Your objective
Please list the three challenges that, according to the article on the new United Way CEO, have marked Angela Williams' first year in the role.

*** Source text ***

Philanthropy

New United Way CEO wants local focus after turbulent years

United Way CEO Angela Williams

Angela Williams’ first year as United Way Worldwide’s president and CEO has been marked with challenges: rising inflation, the war in Ukraine driving increased demand for charitable services, and the need to rebuild public trust in her organization.

As the first Black leader of United Way Worldwide, the former Air Force attorney and former head of Easterseals feels she is ready to lead the organization, once known for its blockbuster workplace giving fundraisers, into its next era.

“Being in situations over my lifetime where I have been the first or only woman or Black person and breaking what I call not just glass ceilings, but concrete ceilings and breaking through” has prepared her to deliver on this promise of more equitable services, Williams said.

She plans to bring this uniquely American institution’s focus back to the communities, listening to individuals to shape solutions to their problems with the help of United Way’s considerable resources. In 2020, the organization gave more than $168 million in grants.

Williams has kept a low public profile in her first year, opting for a listening tour of United Way affiliates around the world and reexamining the organization’s commitments and priorities.

“My vision for United Way Worldwide is to create equitable solutions in communities,” Williams said, adding that people experiencing problems should have a voice in solving them.

*** End of Source text ***
*** Dataset ***

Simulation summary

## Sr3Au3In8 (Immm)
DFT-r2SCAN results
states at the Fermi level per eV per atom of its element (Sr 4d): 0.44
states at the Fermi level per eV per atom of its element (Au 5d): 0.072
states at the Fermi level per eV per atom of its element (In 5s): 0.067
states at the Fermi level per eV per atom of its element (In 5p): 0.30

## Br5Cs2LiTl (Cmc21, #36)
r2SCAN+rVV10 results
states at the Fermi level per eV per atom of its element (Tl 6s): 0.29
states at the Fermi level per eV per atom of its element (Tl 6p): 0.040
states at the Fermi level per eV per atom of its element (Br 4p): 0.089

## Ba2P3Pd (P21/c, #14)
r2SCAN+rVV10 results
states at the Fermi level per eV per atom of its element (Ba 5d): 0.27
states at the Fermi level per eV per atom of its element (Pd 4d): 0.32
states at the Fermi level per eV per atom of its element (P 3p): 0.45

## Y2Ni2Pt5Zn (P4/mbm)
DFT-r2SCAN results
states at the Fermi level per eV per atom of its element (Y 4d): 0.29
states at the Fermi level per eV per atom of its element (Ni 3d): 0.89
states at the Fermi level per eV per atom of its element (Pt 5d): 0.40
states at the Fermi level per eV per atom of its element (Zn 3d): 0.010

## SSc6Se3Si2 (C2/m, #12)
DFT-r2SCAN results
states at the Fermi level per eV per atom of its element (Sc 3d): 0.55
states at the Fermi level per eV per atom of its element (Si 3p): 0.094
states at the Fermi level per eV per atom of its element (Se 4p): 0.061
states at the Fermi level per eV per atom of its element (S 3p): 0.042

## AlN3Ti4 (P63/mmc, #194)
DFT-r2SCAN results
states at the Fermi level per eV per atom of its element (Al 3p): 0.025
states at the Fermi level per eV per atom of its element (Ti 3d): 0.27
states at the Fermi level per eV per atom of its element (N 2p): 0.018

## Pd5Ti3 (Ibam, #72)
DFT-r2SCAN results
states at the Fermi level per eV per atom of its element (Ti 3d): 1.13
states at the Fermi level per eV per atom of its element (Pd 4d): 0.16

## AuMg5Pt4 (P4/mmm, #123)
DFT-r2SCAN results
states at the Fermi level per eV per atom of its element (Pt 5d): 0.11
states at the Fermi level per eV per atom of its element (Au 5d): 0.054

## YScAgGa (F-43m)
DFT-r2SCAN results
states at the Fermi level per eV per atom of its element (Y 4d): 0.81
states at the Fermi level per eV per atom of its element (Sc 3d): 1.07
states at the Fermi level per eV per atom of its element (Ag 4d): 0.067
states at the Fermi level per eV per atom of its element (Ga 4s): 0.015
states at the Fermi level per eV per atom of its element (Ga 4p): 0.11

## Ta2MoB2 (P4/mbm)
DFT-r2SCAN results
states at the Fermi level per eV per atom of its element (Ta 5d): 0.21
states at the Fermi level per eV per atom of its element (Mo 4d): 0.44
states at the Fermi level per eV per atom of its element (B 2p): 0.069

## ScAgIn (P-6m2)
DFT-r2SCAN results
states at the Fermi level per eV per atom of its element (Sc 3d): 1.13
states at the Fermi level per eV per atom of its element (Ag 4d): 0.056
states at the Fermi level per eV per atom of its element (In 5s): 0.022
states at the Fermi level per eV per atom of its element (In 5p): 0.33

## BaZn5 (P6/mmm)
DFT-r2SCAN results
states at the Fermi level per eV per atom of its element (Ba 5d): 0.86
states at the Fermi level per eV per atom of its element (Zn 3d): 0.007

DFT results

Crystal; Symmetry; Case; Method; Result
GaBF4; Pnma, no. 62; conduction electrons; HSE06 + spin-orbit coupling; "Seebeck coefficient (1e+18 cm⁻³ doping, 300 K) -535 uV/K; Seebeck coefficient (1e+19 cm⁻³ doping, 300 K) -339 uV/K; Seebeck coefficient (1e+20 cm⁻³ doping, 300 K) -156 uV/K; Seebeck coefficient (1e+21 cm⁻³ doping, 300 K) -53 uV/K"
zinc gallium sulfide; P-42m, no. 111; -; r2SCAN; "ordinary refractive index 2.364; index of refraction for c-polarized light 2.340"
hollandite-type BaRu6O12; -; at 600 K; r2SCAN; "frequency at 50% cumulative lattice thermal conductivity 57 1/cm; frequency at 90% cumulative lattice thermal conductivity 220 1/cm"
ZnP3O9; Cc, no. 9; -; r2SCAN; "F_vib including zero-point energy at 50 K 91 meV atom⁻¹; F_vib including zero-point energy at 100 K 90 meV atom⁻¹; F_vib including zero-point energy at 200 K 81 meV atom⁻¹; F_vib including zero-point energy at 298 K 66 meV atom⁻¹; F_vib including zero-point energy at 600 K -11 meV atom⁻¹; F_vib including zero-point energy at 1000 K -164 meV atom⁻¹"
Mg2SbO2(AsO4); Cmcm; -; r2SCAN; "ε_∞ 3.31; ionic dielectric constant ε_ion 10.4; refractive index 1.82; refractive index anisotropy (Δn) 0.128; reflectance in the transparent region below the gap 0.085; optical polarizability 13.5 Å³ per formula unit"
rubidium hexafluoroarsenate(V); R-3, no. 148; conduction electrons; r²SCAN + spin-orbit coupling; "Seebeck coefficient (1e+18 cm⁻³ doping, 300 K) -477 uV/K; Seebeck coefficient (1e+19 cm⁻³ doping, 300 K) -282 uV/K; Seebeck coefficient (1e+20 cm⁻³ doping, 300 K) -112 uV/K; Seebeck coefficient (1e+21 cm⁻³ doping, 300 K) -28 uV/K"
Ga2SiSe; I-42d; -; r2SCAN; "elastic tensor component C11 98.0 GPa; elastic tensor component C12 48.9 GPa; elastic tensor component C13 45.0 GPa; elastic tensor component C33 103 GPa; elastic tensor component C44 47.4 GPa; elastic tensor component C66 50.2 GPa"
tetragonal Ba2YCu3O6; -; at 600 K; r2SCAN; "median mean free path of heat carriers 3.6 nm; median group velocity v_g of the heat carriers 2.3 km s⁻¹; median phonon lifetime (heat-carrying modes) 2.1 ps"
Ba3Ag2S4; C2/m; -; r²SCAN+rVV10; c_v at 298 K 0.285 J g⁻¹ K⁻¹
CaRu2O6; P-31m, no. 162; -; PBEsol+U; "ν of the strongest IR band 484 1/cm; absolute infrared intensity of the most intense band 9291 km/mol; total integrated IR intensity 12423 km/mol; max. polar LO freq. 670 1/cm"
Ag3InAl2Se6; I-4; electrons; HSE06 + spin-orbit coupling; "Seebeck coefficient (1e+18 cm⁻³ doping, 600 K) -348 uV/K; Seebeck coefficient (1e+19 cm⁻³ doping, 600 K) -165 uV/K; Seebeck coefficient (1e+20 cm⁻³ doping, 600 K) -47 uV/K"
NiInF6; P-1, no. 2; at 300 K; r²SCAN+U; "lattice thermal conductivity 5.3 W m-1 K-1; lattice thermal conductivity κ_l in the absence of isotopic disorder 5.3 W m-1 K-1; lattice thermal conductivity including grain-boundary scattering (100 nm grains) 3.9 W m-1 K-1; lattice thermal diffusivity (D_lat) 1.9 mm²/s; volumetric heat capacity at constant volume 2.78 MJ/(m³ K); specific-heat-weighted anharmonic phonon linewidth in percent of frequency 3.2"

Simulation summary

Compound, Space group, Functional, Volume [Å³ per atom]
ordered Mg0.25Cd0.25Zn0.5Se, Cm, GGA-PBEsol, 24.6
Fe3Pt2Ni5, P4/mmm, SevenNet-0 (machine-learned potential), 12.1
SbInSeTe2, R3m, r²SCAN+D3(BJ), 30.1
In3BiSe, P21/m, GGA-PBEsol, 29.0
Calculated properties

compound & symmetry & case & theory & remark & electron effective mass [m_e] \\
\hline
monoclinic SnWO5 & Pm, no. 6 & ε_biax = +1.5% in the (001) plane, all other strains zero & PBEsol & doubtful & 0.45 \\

*** End of Dataset ***

Output for this exercise
- Rising inflation
- The war in Ukraine driving increased demand for charitable services
- The need to rebuild public trust in her organization